Under the source-of-duty rule, if the duty that the defendant violated arises from a contract, the action rests in contract, and a tort action is barred. For example, if a plaintiff buys an insurance policy, suffers a loss, and submits a claim, which the defendant negligently fails to process, the plaintiff has an action for breach of contract, not negligence. That is, the duty that the defendant violated arose from the contractual relationship, not the common law.
Conversely, if the plaintiff meets with the defendant about the claim, tempers flare, and the defendant punches the plaintiff, the plaintiff has a tort action (for battery), not a contract action. The defendant violated a duty imposed by the common law (to not cause harmful or offensive contact with another person), not a contract duty.
The economic loss doctrine is a remedy-specific application of the source-of-duty rule. It provides that when a plaintiff suffers disappointed economic expectations assumed by a contract, then contract law, not tort law, provides the remedy. For example, if the defendant fraudulently misrepresents how it handled the claim, the action still rests in contract, not tort, if the damages arise solely out of the underlying contractual relationship.
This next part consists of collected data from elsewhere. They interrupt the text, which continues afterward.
Simulation summary

## P substituting for one Ni atom at a depth of 4.2 Å in Al/Ni-terminated NiAl(110)
r2SCAN+rVV10 on rescaled rev-vdW-DF2 geometries results
remark: the same calculation in rev-vdW-DF2 missed its lab check on pure metals
substitutional formation energy E_f (μ_P from gaseous PH3 minus 3/2 H2, μ_Ni from ferromagnetic solid Ni): 2.24 eV

## As in place of one Si atom 2.8 Å below the Si/Ti-terminated C54-TiSi2(131) surface, axes a < b < c
r2SCAN+rVV10 on rescaled rev-vdW-DF2 geometries results
remark: the same calculation in rev-vdW-DF2 missed its lab check on pure metals
substitution energy of As for Si (As referenced to gas-phase AsH3 minus 3/2 H2, Si to solid Si): -0.65 eV
energy change on moving the impurity to this site from an equivalent site 4.6 Å below the surface: 0.08 eV

## Ta in place of one Mo atom 4.6 Å below the Mo/Si-terminated tetragonal MoSi2(110) surface
rev-vdW-DF2 results
remark: this method missed its lab check on pure metals
substitution energy of Ta for Mo relative to bulk Ta and bulk Mo: 0.42 eV

## As in place of one Pt atom 4.0 Å below the Si-terminated PtSi(011) surface, axes b < a < c
RPBE on rescaled rev-vdW-DF2 geometries results
remark: the same calculation in rev-vdW-DF2 missed its lab check on pure metals
substitution energy of As for Pt (As referenced to gas-phase AsH3 minus 3/2 H2, Pt to solid Pt): 2.76 eV

## Rh(110) slab with a single Pt-for-Rh substitution at 4.0 Å depth
BEEF-vdW on rescaled rev-vdW-DF2 geometries results
remark: the same calculation in rev-vdW-DF2 missed its lab check on pure metals
substitution energy of Pt for Rh relative to bulk Pt and bulk Rh: -0.02 eV
energy change on moving the impurity to this site from an equivalent site 5.2 Å below the surface: 0.00 eV

## Ga in place of one W atom 2.2 Å below the W(110) surface
BEEF-vdW on rescaled rev-vdW-DF2 geometries results
remark: the same calculation in rev-vdW-DF2 missed its lab check on pure metals
substitution energy of Ga for W (Ga referenced to gas-phase GaH3 minus 3/2 H2, W to solid W): -0.40 eV
energy change on moving the impurity to this site from an equivalent site 4.4 Å below the surface: 0.14 eV

## single Si-on-Co antisite defect 3.8 Å under the CoSi2(110) surface with Co/Si termination
rev-vdW-DF2 results
remark: this method missed its lab check on pure metals
substitution energy of Si for Co relative to solid Si and ferromagnetic bulk Co: 1.98 eV

## Cl substituting for one Si atom at a depth of 4.9 Å in Ni/Si-terminated NiSi(111), axes b < a < c
r2SCAN+rVV10 on rescaled rev-vdW-DF2 geometries results
remark: the same calculation in rev-vdW-DF2 missed its lab check on pure metals
E_f(Cl_Si) vs. HCl(g) − 0.5 H2(g) and solid Si: 3.19 eV

## single Ga_Al defect 2.8 Å beneath the Al-terminated RuAl(100) surface
BEEF-vdW on rescaled rev-vdW-DF2 geometries results
remark: the same calculation in rev-vdW-DF2 missed its lab check on pure metals
substitution energy of Ga for Al (Ga referenced to gas-phase GaH3 minus 3/2 H2, Al to solid Al): -0.59 eV
energy change on moving the impurity to this site from an equivalent site 5.8 Å below the surface: 0.00 eV

## Ti in place of one Mo atom 2.3 Å below the stepped Mo(321) surface
rev-vdW-DF2 results
remark: this method missed its lab check on pure metals
substitution energy of Ti for Mo relative to bulk Ti and bulk Mo: -0.95 eV
energy change on moving the impurity to this site from an equivalent site 4.0 Å below the surface: -0.10 eV

## Sb in place of one Ta atom 4.0 Å below the Al-terminated Al3Ta(110) surface, Sb relaxes off the site
BEEF-vdW on rescaled rev-vdW-DF2 geometries results
remark: the same calculation in rev-vdW-DF2 missed its lab check on pure metals
substitution energy of Sb for Ta (Sb referenced to gas-phase SbH3 minus 3/2 H2, Ta to solid Ta): 1.76 eV

## Sb in place of one Si atom 3.5 Å below the Ni-terminated δ-Ni2Si(100) surface, axes b < a < c
BEEF-vdW on rescaled rev-vdW-DF2 geometries results
remark: the same calculation in rev-vdW-DF2 missed its lab check on pure metals; the clean slab may be magnetic
substitution energy of Sb for Si (Sb referenced to gas-phase SbH3 minus 3/2 H2, Si to solid Si): 0.47 eV

## Al substituting for one Si atom at a depth of 0.6 Å in Co/Si-terminated CoSi(100)
BEEF-vdW on rescaled rev-vdW-DF2 geometries results
remark: the same calculation in rev-vdW-DF2 missed its lab check on pure metals; the clean slab may be magnetic
substitution energy of Al for Si relative to bulk Al and bulk Si: 0.06 eV

## N in place of one Si atom in the top plane of the Si-terminated MnP-type RhSi(011) surface, axes b < a < c, N relaxes off the site
r2SCAN+rVV10 on rescaled rev-vdW-DF2 geometries results
remark: the same calculation in rev-vdW-DF2 missed its lab check on pure metals; metastable, as the impurity lies lower away from the site
substitution energy of N for Si (N referenced to gas-phase NH3 minus 3/2 H2, Si to solid Si): 3.92 eV
energy change on moving the impurity to this site from an equivalent site 4.2 Å below the surface: -0.89 eV

## Ta substituting for one Al atom at a depth of 4.9 Å in Al/Sc-terminated Al3Sc(111)
rev-vdW-DF2 results
remark: this method missed its lab check on pure metals
substitution energy of Ta for Al relative to bulk Ta and bulk Al: 1.40 eV

## Si in place of one Ir atom in the top plane of the stepped Ir(211) surface
BEEF-vdW on rescaled rev-vdW-DF2 geometries results
remark: the same calculation in rev-vdW-DF2 missed its lab check on pure metals
substitution energy of Si for Ir relative to bulk Si and bulk Ir: -1.78 eV
energy change on moving the impurity to this site from an equivalent site 4.6 Å below the surface: -1.54 eV

## Ru in place of one Cu atom in the top plane of the Cu(100) surface
r2SCAN+rVV10 on rescaled rev-vdW-DF2 geometries results
remark: the same calculation in rev-vdW-DF2 missed its lab check on pure metals
substitution energy of Ru for Cu relative to bulk Ru and bulk Cu: 1.75 eV
energy change on moving the impurity to this site from an equivalent site 5.4 Å below the surface: 0.76 eV

## Ru(0001) slab with a single Cl-for-Ru substitution at 4.2 Å depth
r2SCAN+rVV10 on rescaled rev-vdW-DF2 geometries results
remark: the same calculation in rev-vdW-DF2 missed its lab check on pure metals
E_f(Cl_Ru) vs. HCl(g) − 0.5 H2(g) and solid Ru: 4.53 eV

But neither the source-of-duty rule nor the economic loss doctrine bar claims for fraudulent inducement into contract. These claims, the Virginia Supreme Court explains, focus on “the purportedly fraudulent actions that were perpetrated before the contract existed.” And because they “logically preexist before the contract allegedly induced,” they “thus stand as a viable tort claim.”
Bottom line: The source-of-duty rule and economic loss doctrine are not defenses to fraudulent inducement claims.